An improved cluster pair correlation method for obtaining the absolute proton hydration energy and enthalpy evaluated with an expanded data set.

An improved cluster pair correlation method that is based on the method originally introduced by Tuttle et al. ( Tuttle et al. J. Phys. Chem. A 2002 , 106 , 925 - 932 ) was developed and evaluated using a significantly larger data set than used previously. With this larger data set, values for the absolute proton hydration free energy of -259.3 and -265.0 kcal/mol were obtained using the original and improved method, respectively. The former value is ∼4.5 kcal/mol less negative than previously reported values obtained with the same method but with smaller data sets.

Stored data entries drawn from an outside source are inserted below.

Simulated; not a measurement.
{"formula": "(H3O)4(SO4)2·9H2O", "space_group": "Cm", "property": "electric field gradients and quadrupole couplings", "method": {"name": "r²SCAN+rVV10", "program": "dft", "known_error": "In our tests on 74 crystals, 83 quadrupole couplings of various elements lay typically 10% from the measured ones, and within 25% four times in five, though small ones can be far off."}, "notes": ["The gradients are for atoms at rest. Vzz is the tensor's principal value of largest size. A coupling is the size of eQVzz/h, for the isotope's tabulated quadrupole moment Q (Stone, IAEA, INDC(NDS)-0833, 2021). A site's number counts its element's sites in the structure's order.", "Our tests had no ²H. Where water or a CH₃, NH₃ or NH₄ group turns, a measured coupling is an average, and can be far smaller.", "The remaining notes are on the crystal's structure and ground state.", "In a crystal of molecules, the gap in r²SCAN+rVV10 was typically 35 to 45% narrower than by G₀W₀ in our tests."], "caution": "Some of these results are doubtful; see the notes after them.", "values": {"sites": {"H1": {"Vzz_1e21_V_per_m2": 2.39, "asymmetry": 0.14, "isotope": "2H", "quadrupole_coupling_size_MHz": 0.165, "highest_NQR_line_MHz": 0.129}, "H2": {"Vzz_1e21_V_per_m2": 2.43, "asymmetry": 0.15, "isotope": "2H", "quadrupole_coupling_size_MHz": 0.168, "highest_NQR_line_MHz": 0.133}, "H3": {"Vzz_1e21_V_per_m2": 3.2, "asymmetry": 0.13, "isotope": "2H", "quadrupole_coupling_size_MHz": 0.221, "highest_NQR_line_MHz": 0.173}, "H4": {"Vzz_1e21_V_per_m2": 0.76, "asymmetry": 0.24, "isotope": "2H", "quadrupole_coupling_size_MHz": 0.053, "highest_NQR_line_MHz": 0.043}, "H5": {"Vzz_1e21_V_per_m2": 2.13, "asymmetry": 0.18, "isotope": "2H", "quadrupole_coupling_size_MHz": 0.147, "highest_NQR_line_MHz": 0.117}, "H6": {"Vzz_1e21_V_per_m2": 3.62, "asymmetry": 0.14, "isotope": "2H", "quadrupole_coupling_size_MHz": 0.25, "highest_NQR_line_MHz": 0.196}, "H7": {"Vzz_1e21_V_per_m2": 3.34, "asymmetry": 0.14, "isotope": "2H", "quadrupole_coupling_size_MHz": 0.231, "highest_NQR_line_MHz": 0.181}, "H8": {"Vzz_1e21_V_per_m2": 1.32, "asymmetry": 0.14, "isotope": "2H", "quadrupole_coupling_size_MHz": 0.091, "highest_NQR_line_MHz": 0.072}, "H9": {"Vzz_1e21_V_per_m2": 2.56, "asymmetry": 0.12, "isotope": "2H", "quadrupole_coupling_size_MHz": 0.177, "highest_NQR_line_MHz": 0.138}, "H10": {"Vzz_1e21_V_per_m2": 1.43, "asymmetry": 0.14, "isotope": "2H", "quadrupole_coupling_size_MHz": 0.099, "highest_NQR_line_MHz": 0.078}, "H11": {"Vzz_1e21_V_per_m2": 3.26, "asymmetry": 0.09, "isotope": "2H", "quadrupole_coupling_size_MHz": 0.225, "highest_NQR_line_MHz": 0.174}, "H12": {"Vzz_1e21_V_per_m2": 3.42, "asymmetry": 0.12, "isotope": "2H", "quadrupole_coupling_size_MHz": 0.236, "highest_NQR_line_MHz": 0.184}, "H13": {"Vzz_1e21_V_per_m2": 3.03, "asymmetry": 0.12, "isotope": "2H", "quadrupole_coupling_size_MHz": 0.209, "highest_NQR_line_MHz": 0.163}, "H14": {"Vzz_1e21_V_per_m2": 3.01, "asymmetry": 0.12, "isotope": "2H", "quadrupole_coupling_size_MHz": 0.208, "highest_NQR_line_MHz": 0.162}, "H15": {"Vzz_1e21_V_per_m2": 3.43, "asymmetry": 0.12, "isotope": "2H", "quadrupole_coupling_size_MHz": 0.237, "highest_NQR_line_MHz": 0.185}, "H16": {"Vzz_1e21_V_per_m2": 3.39, "asymmetry": 0.1, "isotope": "2H", "quadrupole_coupling_size_MHz": 0.234, "highest_NQR_line_MHz": 0.182}, "S": {"Vzz_1e21_V_per_m2": 1.19, "asymmetry": 0.97, "isotope": "33S", "quadrupole_coupling_size_MHz": 2.0, "highest_NQR_line_MHz": 1.15}, "O1": {"Vzz_1e21_V_per_m2": -11.5, "asymmetry": 0.18, "Vzz_axis": "at 74° to the line to its nearest atom, an H", "isotope": "17O", "quadrupole_coupling_size_MHz": 7.12, "highest_NQR_line_MHz": 2.12}, "O2": {"Vzz_1e21_V_per_m2": -10.9, "asymmetry": 0.84, "Vzz_axis": "at 90° to the line to its nearest atom, an H", "isotope": "17O", "quadrupole_coupling_size_MHz": 6.73, "highest_NQR_line_MHz": 1.83}, "O3": {"Vzz_1e21_V_per_m2": -11.7, "asymmetry": 0.23, "Vzz_axis": "along c", "isotope": "17O", "quadrupole_coupling_size_MHz": 7.25, "highest_NQR_line_MHz": 2.15}, "O4": {"Vzz_1e21_V_per_m2": 13.0, "asymmetry": 0.2, "Vzz_axis": "towards a neighbouring S", "isotope": "17O", "quadrupole_coupling_size_MHz": 8.06, "highest_NQR_line_MHz": 2.4}, "O5": {"Vzz_1e21_V_per_m2": -12.6, "asymmetry": 0.75, "Vzz_axis": "at 83° to the line to its nearest atom, an H", "isotope": "17O", "quadrupole_coupling_size_MHz": 7.82, "highest_NQR_line_MHz": 2.16}, "O6": {"Vzz_1e21_V_per_m2": 13.3, "asymmetry": 0.09, "Vzz_axis": "towards a neighbouring S", "isotope": "17O", "quadrupole_coupling_size_MHz": 8.21, "highest_NQR_line_MHz": 2.46}, "O7": {"Vzz_1e21_V_per_m2": -14.5, "asymmetry": 0.65, "Vzz_axis": "at 88° to the line to its nearest atom, an H", "isotope": "17O", "quadrupole_coupling_size_MHz": 9.01, "highest_NQR_line_MHz": 2.53}, "O8": {"Vzz_1e21_V_per_m2": -12.0, "asymmetry": 0.3, "Vzz_axis": "at 75° to the line to its nearest atom, an H", "isotope": "17O", "quadrupole_coupling_size_MHz": 7.44, "highest_NQR_line_MHz": 2.19}, "O9": {"Vzz_1e21_V_per_m2": 13.1, "asymmetry": 0.12, "Vzz_axis": "towards a neighbouring S", "isotope": "17O", "quadrupole_coupling_size_MHz": 8.12, "highest_NQR_line_MHz": 2.43}, "O10": {"Vzz_1e21_V_per_m2": -12.2, "asymmetry": 0.74, "Vzz_axis": "at 81° to the line to its nearest atom, an H", "isotope": "17O", "quadrupole_coupling_size_MHz": 7.54, "highest_NQR_line_MHz": 2.08}, "O11": {"Vzz_1e21_V_per_m2": -11.4, "asymmetry": 0.91, "Vzz_axis": "at 88° to the line to its nearest atom, an H", "isotope": "17O", "quadrupole_coupling_size_MHz": 7.07, "highest_NQR_line_MHz": 1.9}, "O12": {"Vzz_1e21_V_per_m2": 13.4, "asymmetry": 0.23, "Vzz_axis": "towards a neighbouring S", "isotope": "17O", "quadrupole_coupling_size_MHz": 8.3, "highest_NQR_line_MHz": 2.46}}}, "structure": {"cell": {"a": 6.131, "b": 26.41, "c": 5.792, "beta": 111.07}, "sites": [["H", "2a", 0, 0, 0], ["H", "2a", 0.2346, 0, 0.7309], ["H", "4b", 0.032, 0.0963, 0.2644], ["H", "4b", 0.0008, 0.2319, 0.2449], ["H", "4b", 0.0258, 0.2028, 0.5261], ["H", "4b", 0.0732, 0.4226, 0.5827], ["H", "4b", 0.0732, 0.3951, 0.828], ["H", "4b", 0.0985, 0.0335, 0.4751], ["H", "4b", 0.2372, 0.1955, 0.4134], ["H", "4b", 0.2473, 0.4672, 0.8918], ["H", "4b", 0.2273, 0.3277, 0.5771], ["H", "4b", 0.3201, 0.4194, 0.3418], ["H", "4b", 0.3557, 0.0299, 0.1041], ["H", "4b", 0.3677, 0.2745, 0.8913], ["H", "4b", 0.4208, 0.2186, -0.008], ["H", "4b", 0.4622, 0.347, 0.7852], ["S", "4b", 0.393, 0.1287, 0.1653], ["O", "2a", 0.1923, 0, 0.5461], ["O", "2a", 0.2664, 0, 0.0165], ["O", "2a", 0.8309, 0, -0.0154], ["O", "4b", -0.0155, 0.3483, -0.0134], ["O", "4b", -0.0088, 0.0818, 0.4002], ["O", "4b", 0.0147, 0.4207, 0.2552], ["O", "4b", 0.141, 0.4228, 0.7629], ["O", "4b", 0.1161, 0.2193, 0.4292], ["O", "4b", 0.1397, 0.1191, 0.0512], ["O", "4b", 0.3599, 0.2512, 0.022], ["O", "4b", 0.3869, 0.3178, 0.6826], ["O", "4b", 0.4416, 0.1623, 0.3843]], "relaxed_in": "r²SCAN+rVV10", "starting_structure": "a measured one from the Crystallography Open Database"}, "ground_state": {"method": "r²SCAN+rVV10", "program": "dft", "energy_above_hull_meV_per_atom": 0, "magnetic_order": "none"}, "notes_on_the_results": {"notes": ["By Löwdin's projections, O12's p orbital along the axis of Vzz holds 1.44 electrons, and the two across it 1.79 each on average; O6's p orbital along the axis of Vzz holds 1.45 electrons, and the two across it 1.78 each on average; O7's p orbital along the axis of Vzz holds 1.96 electrons, and the two across it 1.56 each on average. These counts move charge from anions to cations, so they compare only between sites with like neighbours, and to about 0.03 electron. In our tests such counts followed large changes of a gradient, but not always those of about 10%.", "Where the asymmetry is near 1, Vzz's sign and axis say little.", "The remaining notes are on the crystal's structure and ground state.", "Its volume ends 6% smaller than in the measured structure from which it began. The calculation leaves out thermal and zero-point expansion.", "Learned potentials relaxed some other structures of this formula and put them higher, and DFT didn't calculate them, so one may still be lower."]}, "run_times": {"this_property": ["r²SCAN+rVV10 single point with electric field gradients (53 atoms, 96 k-points): 26 s on 16 vCPUs (AMD EPYC).", "r²SCAN+rVV10 single point (53 atoms, 96 k-points): 44 s on 16 vCPUs (AMD EPYC).", "Together these used 19 vCPU-minutes."]}}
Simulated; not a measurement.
{"formula": "Cs3LaY2S6", "space_group": "C2/m", "property": "spin–orbit splittings at the band edges", "method": {"name": "r²SCAN with spin–orbit coupling", "program": "dft", "known_error": "In our tests on 11 semiconductors with no atom heavier than tellurium, r²SCAN's split-off energies were typically 5% under the measured ones (in Carrier and Wei, arXiv:cond-mat/0403409), while its gaps are usually too narrow, and its spin splittings have had only one test against measurement (Sakano et al., arXiv:1205.3005)."}, "notes": ["The bands, and so the gap, were made self-consistent with spin–orbit coupling, with no atom moved.", "The crystal has an inversion, which with time reversal keeps every level twofold, so no band's spins are split.", "Coordinates of k are in the reciprocal axes of the conventional cell.", "The remaining notes are on the crystal's structure and ground state.", "The gap in r²SCAN+rVV10 is typically 20 to 30% too narrow, by our tests."], "values": {"r²SCAN_gap_without_the_coupling_eV": 2.62, "r²SCAN_gap_with_the_coupling_eV": 2.58, "valence_top_at": "Γ", "conduction_bottom_at": "zone-boundary point k = (0, 1, 0)", "valence_split_off_energy_eV": 0.11, "valence_spin_splitting_meV": 0, "valence_spin_splitting_coefficient_α_eV_Å": 0, "conduction_spin_splitting_meV": 0, "conduction_spin_splitting_coefficient_α_eV_Å": 0}, "structure": {"cell": {"a": 7.179, "b": 12.434, "c": 8.376, "beta": 106.6}, "sites": [["Cs", "2a", 0, 0, 0], ["Cs", "4g", 0, 0.3354, 0], ["La", "2d", 0, 0.5, 0.5], ["Y", "4h", 0, 0.1668, 0.5], ["S", "4i", 0.2156, 0, 0.6843], ["S", "8j", 0.2348, 0.327, 0.6854]], "relaxed_in": "r²SCAN+rVV10", "starting_structure": "a calculated one from the Alexandria database"}, "ground_state": {"method": "r²SCAN+rVV10", "program": "dft", "energy_above_hull_meV_per_atom": 8, "magnetic_order": "none"}, "notes_on_the_results": {"notes": ["Without the coupling, the valence edge at Γ has three levels within 93 meV. With it, the second pair of levels there lies 47 meV lower than the first, and the third 164 meV lower. That fits one threefold level which the crystal field has split, with a split-off energy of 114 meV, though the levels' orbitals weren't examined.", "Without the coupling, the conduction edge isn't a threefold level that lies clear of the other bands, so it gets no split-off energy."]}, "run_times": {"this_property": ["r²SCAN single point, 2 runs (12 atoms): 10 s (24 k-points) and 36 s (108 k-points) on 4 vCPUs (Intel Xeon).", "r²SCAN single point with band energies, 2 runs (12 atoms, 24 k-points): 6 s (bands at 51 k-points) and 8 s (bands at 77 k-points) on 16 vCPUs (AMD EPYC).", "r²SCAN single point with band energies (12 atoms, 24 k-points, bands at 36 k-points): 18 s on 4 vCPUs (Intel Xeon).", "r²SCAN+SOC single point with band energies (12 atoms, 24 k-points, with a search for the band edges over many further k-points): 21 s on 16 vCPUs (AMD EPYC).", "Together these used 14 vCPU-minutes."]}}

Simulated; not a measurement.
{"formula": "K3RhO3", "space_group": "P-1", "property": "Bader charges", "method": {"name": "r²SCAN, with Bader's analysis of the density", "program": "our DFT code", "known_error": "In our tests on over 100 crystals, our DFT code's and VASP's mean charges of an element differed by 0.01 e in the median, and by about 0.3 e at most, in perchlorates, where our DFT code's match a calculation with all the electrons."}, "notes": ["A Bader charge is not an oxidation state: in a salt it's usually smaller, and in an alloy it also counts how the atoms share the space.", "Our own script averages the atoms' charges, and gives any maximum of the density on a bond between two like atoms of a non-metal or metalloid to those atoms.", "The remaining notes are on the crystal's structure and ground state.", "In our tests on compounds of Rh, Ir, Pd, Pt or Au with oxygen or a halogen, the gap in r²SCAN was typically 30 to 50% narrower than HSE06's, which may itself be too wide."], "caution": "The crystal's structure or ground state is in some doubt; see the notes after the results.", "structure": {"cell": {"a": 6.172, "b": 6.405, "c": 7.314, "alpha": 83.81, "beta": 101.08, "gamma": 100.96}, "sites": [["K", "2i", 0.2688, 0.1784, 0.4549], ["K", "2i", 0.2618, 0.1835, 0.9464], ["K", "2i", 0.2465, 0.6368, 0.2344], ["Rh", "2i", 0.2766, 0.7381, 0.7529], ["O", "2i", 0.0338, 0.7469, 0.8621], ["O", "2i", 0.3294, 0.5016, 0.6607], ["O", "2i", 0.4906, 0.98, 0.7505]], "relaxed_in": "r²SCAN", "starting_structure": "a calculated one from the Open Quantum Materials Database"}, "values": {"mean_charges_e": {"K": 0.82, "Rh": 0.84, "O": -1.1}, "mean_basin_volumes_Å3": {"K": 20.4, "Rh": 23.8, "O": 17.7}}, "ground_state": {"method": "r²SCAN", "program": "our DFT code", "energy_above_hull_meV_per_atom": 51, "magnetic_order": "none"}, "notes_on_the_results": {"notes": ["The remaining notes are on the crystal's structure and ground state.", "The crystal's relaxation moved far from the starting structure.", "Started from a learned potential's guess instead, DFT relaxes the crystal into another form, with space group Cmcm and 19.43 Å³ per atom, which is 34 meV per atom lower, and which the energy above the hull doesn't count."]}, "run_times": {"this_property": ["Our DFT code, r²SCAN single point with Bader charges (14 atoms, 144 k-points): 14 s on 16 vCPUs (Intel Xeon)."]}}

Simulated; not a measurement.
{"formula": "RbW3Cl9", "space_group": "P-3", "property": "lattice thermal conductivity", "of": {"temperature_K": 300}, "method": {"name": "the phonons' Boltzmann equation by relaxation times, with three-phonon and isotope scattering but none by spins, and wave-like tunnelling between branches, on forces from r²SCAN+U", "program": "The DFT code and phono3py 4.13, with our own scripts for the force constants", "known_error": "In our tests near 300 K, some in PBEsol, crystals that were too anharmonic for this method or had imaginary modes came out at 0.3 to 4 times the measured value."}, "notes": ["An element's sites are numbered in the order in which the structure lists them.", "Wavevectors q are in the reciprocal axes of the conventional cell.", "The values leave out spin–orbit coupling.", "The remaining notes are on the crystal's structure and ground state.", "The gap in r²SCAN+U may be too narrow, but a U on Mo or W can also open a gap in a crystal that is really a metal.", "The magnetic orders were compared without spin–orbit coupling, which is strong on W, and can change which is lowest.", "r²SCAN+U can choose the wrong magnetic order, or give one to a crystal that really has none."], "caution": "Some of these results are doubtful; see the notes after them.", "values": {"conductivity_W_per_m_K": null}, "structure": {"cell": {"a": 9.483, "c": 8.737}, "sites": [["Rb", "2d", "1/3", "2/3", 0.0667], ["W", "6g", 0.0231, 0.2019, 0.6465], ["Cl", "6g", 0.0251, 0.2204, 0.1788], ["Cl", "6g", 0.0446, 0.42, 0.807], ["Cl", "6g", 0.1695, 0.7534, 0.5005]], "relaxed_in": "r²SCAN+U (U = 3 eV on W)", "starting_structure": "a measured one from the Crystallography Open Database"}, "ground_state": {"method": "r²SCAN+U", "program": "dft", "energy_above_hull_meV_per_atom": 142, "magnetic_order": "ferrimagnetic"}, "notes_on_the_results": {"notes": ["The conductivity isn't settled, since the fitted force constants give imaginary phonons, among them a long sound wave of 2i cm⁻¹ at q = (0, 0, 1/12) (in the Brillouin zone of P-3), moving the atoms mostly perpendicular to c, with 57% of its kinetic energy on W and 34% on Cl (11% on Cl1 and 11% on Cl2), which may be the fit's error or a real instability.", "With the imaginary modes simply left out, phono3py gives 0.39 W/(m K) at 300 K, as a mean over directions, with principal values from 0.38 to 0.41. That is by relaxation times and tunnelling, and without four-phonon scattering. It may be far off, and counts as no value. In our test in DFT, five real crystals with modes of up to 110i cm⁻¹ came out at 0.3 to 1.9 times their measured conductivities.", "The forces are those of the ferrimagnetic state that was calculated, at 0 K. Its spins or orbitals then have less symmetry than the crystal, so the fit averages the force constants over their domains, and misses the harmonic forces by 6.7%. Heat that the spins carry is left out, and so is their scattering of phonons. That scattering would lower the lattice's part, above all where the spins are disordered. In our test at 300 K, MnF₂, MnO and MnTe, and NiO and Fe₂O₃ with a U, came out at 0.7 to 1.4 times their measured conductivities, but Cr₂O₃ at 3.4 times.", "A separate calculation of its harmonic spectrum, by frozen waves, found no imaginary mode at its own wavevectors.", "The remaining notes are on the crystal's structure and ground state.", "Its volume ends 8% larger than in the measured structure from which it began, which is beyond the usual error.", "The lowest calculated mixture of competing phases rests on the fitted energy of W, with which that metal's compounds are usually off by 0.1 eV for each of its atoms, and seldom by over 0.3. Alloys and other metal-rich compounds of W are left out in r²SCAN+U, and one of them might lower the mixture.", "Its opposed W moments are equal, as in an antiferromagnet, and it counts as ferrimagnetic only because the cell that was calculated lacks the symmetry that relates their sites in the structure that is given.", "In its magnetic order, a distortion shifts atoms by up to 0.10 Å, which is averaged out in the structure that is given.", "A U works against bonds between atoms of Mo or W, and favours moments in their place: in our tests with r²SCAN, it removed the pairs of MoO₂'s measured structure, and took the real La₂Mo₂O₇ from 9 to 67 meV per atom above the hull. Here such atoms have moments and lie near enough to bond, so those moments, the structure and any gap may be false, and the crystal may seem more stable than it is."]}, "run_times": {"this_property": ["Drawing of randomly displaced supercells: 2 s on 4 vCPUs (AMD EPYC).", "r²SCAN+U single point, 58 runs (spin-polarised): from 16 s (78 atoms, 2 k-points) to 88 s (130 atoms, 4 k-points) on 16 vCPUs, summing to 38 min.", "PBEsol+U single point, 2 runs (26 atoms, spin-polarised): 28 s (3×3×3 k-mesh) and 38 s (64 k-points) on 16 vCPUs (AMD EPYC).", "PBEsol+U relaxation (26 atoms, 3×3×3 k-mesh, spin-polarised, 7 steps): 55 s on 16 vCPUs (AMD EPYC).", "PBEsol+U single point with band energies, 2 runs (26 atoms, 64 k-points, spin-polarised): 96 s (bands at 106 k-points) and 3.0 min (bands at 67 k-points) on 16 vCPUs.", "PBEsol+U DFPT permittivity and Born charges with their ground state (26 atoms, 3×3×3 k-mesh, further k-points of its own for the field's response, spin-polarised): 3.0 min on 16 vCPUs (AMD EPYC).", "phono3py, harmonic phonons, after a fit of force constants to given forces (26 atoms, 175 q-points): 1.7 min on 16 vCPUs (AMD EPYC).", "phono3py, phonon Boltzmann transport by relaxation times with three-phonon scattering, after a fit of force constants to given forces (26 atoms, 175 q-points): 2.5 min on 16 vCPUs (AMD EPYC).", "Together these used 14 vCPU-hours."]}}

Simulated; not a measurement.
{"formula": "Mg2CoNb2O8", "space_group": "C2/c", "property": "shifts of the vibrations at Γ with pressure", "method": {"name": "harmonic modes at Γ, from force constants by displacements in r²SCAN+U, in cells with 2% less and more volume, with the shape and atoms relaxed, in the same magnetic order", "program": "The DFT code, with our own scripts for the modes and their slopes", "known_error": "We haven't tested a magnet's slopes against measurement, but in 14 insulators without moments, half of 62 measured slopes, all under 10 cm⁻¹ per GPa, were met within 0.4."}, "notes": ["A Grüneisen parameter is −d ln ν/d ln V, and a slope is that times the frequency over the bulk modulus, both at zero pressure and 0 K.", "In our tests, two codes' Grüneisen parameters differed by up to 0.15 for lines above 170 cm⁻¹, and mostly by up to 0.4 for those from 90 to 150, and none under 90 was compared. For a line near 90 cm⁻¹ that pressure softens fast, they were −5.9 and −4.4.", "Polar modes are taken at their transverse frequencies.", "The cell's angles change too, so the axes' changes needn't add up to the volume's.", "The remaining notes are on the crystal's structure and ground state.", "In our tests on oxides, the gap in r²SCAN with a U missed measured ones by 0.5 eV on average, and was about as often too wide as too narrow.", "r²SCAN+U can choose the wrong magnetic order, or give one to a crystal that really has none."], "caution": "The crystal's structure or ground state is in some doubt; see the notes after the results.", "structure": {"cell": {"a": 18.871, "b": 5.949, "c": 5.132, "beta": 90.56}, "sites": [["Mg", "8f", 0.2292, 0.1405, 0.253], ["Co", "4e", 0, 0.1486, 0.25], ["Nb", "8f", 0.1151, 0.3306, 0.7557], ["O", "8f", 0.0584, 0.1243, 0.9127], ["O", "8f", 0.0703, 0.3898, 0.4186], ["O", "8f", 0.1873, 0.3959, 0.042], ["O", "8f", 0.1904, 0.1453, 0.6146]], "relaxed_in": "r²SCAN+U (U = 2.3 eV on Co)", "starting_structure": "a calculated one from the Materials Project"}, "values": {"highest_mode_slope_cm-1_per_GPa": 3.7, "highest_mode_gruneisen_parameter": 0.65, "least_gruneisen_parameter_of_modes_from_50_cm-1": 0.15, "modes": [{"frequency_cm-1": 105, "symmetry": "Au", "allowed_in": "infrared", "gruneisen_parameter": 2.9, "slope_cm-1_per_GPa": 2.0, "kinetic_energy_and_motion": "Nb 48%, Mg 26%"}, {"frequency_cm-1": 106, "symmetry": "Ag", "allowed_in": "Raman", "gruneisen_parameter": 1.1, "slope_cm-1_per_GPa": 0.8, "kinetic_energy_and_motion": "Nb 72%, O 21%"}, {"frequency_cm-1": 109, "symmetry": "Bg", "allowed_in": "Raman", "gruneisen_parameter": 2.0, "slope_cm-1_per_GPa": 1.5, "kinetic_energy_and_motion": "Nb 65%, O 28%"}, {"frequency_cm-1": 127, "symmetry": "Bu", "allowed_in": "infrared", "gruneisen_parameter": 0.4, "slope_cm-1_per_GPa": 0.3, "kinetic_energy_and_motion": "O 39%, Co 27%, Mg 20%"}, {"frequency_cm-1": 147, "symmetry": "Bg", "allowed_in": "Raman", "gruneisen_parameter": 1.0, "slope_cm-1_per_GPa": 1.0, "kinetic_energy_and_motion": "Nb 65%, O 20%"}, {"frequency_cm-1": 150, "symmetry": "Bg", "allowed_in": "Raman", "gruneisen_parameter": 2.8, "slope_cm-1_per_GPa": 2.8, "kinetic_energy_and_motion": "Co 91%"}, {"frequency_cm-1": 152, "symmetry": "Ag", "allowed_in": "Raman", "gruneisen_parameter": 1.1, "slope_cm-1_per_GPa": 1.1, "kinetic_energy_and_motion": "Co 42%, Nb 39%, O 16%"}, {"frequency_cm-1": 167, "symmetry": "Au", "allowed_in": "infrared", "gruneisen_parameter": 1.3, "slope_cm-1_per_GPa": 1.4, "kinetic_energy_and_motion": "O 46%, Mg 24%, Co 17%"}, {"frequency_cm-1": 179, "symmetry": "Bu", "allowed_in": "infrared", "gruneisen_parameter": 3.3, "slope_cm-1_per_GPa": 3.9, "kinetic_energy_and_motion": "Co 47%, Nb 30%, O 22%"}, {"frequency_cm-1": 187, "symmetry": "Bu", "allowed_in": "infrared", "gruneisen_parameter": 0.8, "slope_cm-1_per_GPa": 1.0, "kinetic_energy_and_motion": "O 34%, Co 30%, Nb 24%"}, {"frequency_cm-1": 197, "symmetry": "Ag", "allowed_in": "Raman", "gruneisen_parameter": 0.95, "slope_cm-1_per_GPa": 1.2, "kinetic_energy_and_motion": "Mg 41%, Nb 28%, O 22%"}, {"frequency_cm-1": 197, "symmetry": "Bg", "allowed_in": "Raman", "gruneisen_parameter": 0.65, "slope_cm-1_per_GPa": 0.8,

The dependence of this value on data set size indicates that the uncertainty in the original method may be greater than previously realized. The improved method has the advantages of higher precision, and the effects of cluster size on the proton hydration free energy and enthalpy values can be more readily evaluated. Data for ions with extreme pK(a)s, many of which were included in previous estimates of the proton hydration free energy, were found to be unreliable and were eliminated from the extended data set. There is only a subtle effect of cluster size on the Gibbs free energy values, and within the limits of the approximation inherent in the cluster pair correlation method, the "best" value for the standard absolute proton hydration free energy obtained with this new method and larger data set is -263.4 kcal/mol (average for clusters with 4-6 water molecules). The absolute proton hydration enthalpy values decrease from -273.1 to -275.3 kcal/mol with increasing cluster size (one to six water molecules, respectively). This trend, along with an anomalously high value for the absolute proton hydration entropy, indicates that the enthalpy obtained with this method may not have converged for these relatively small clusters.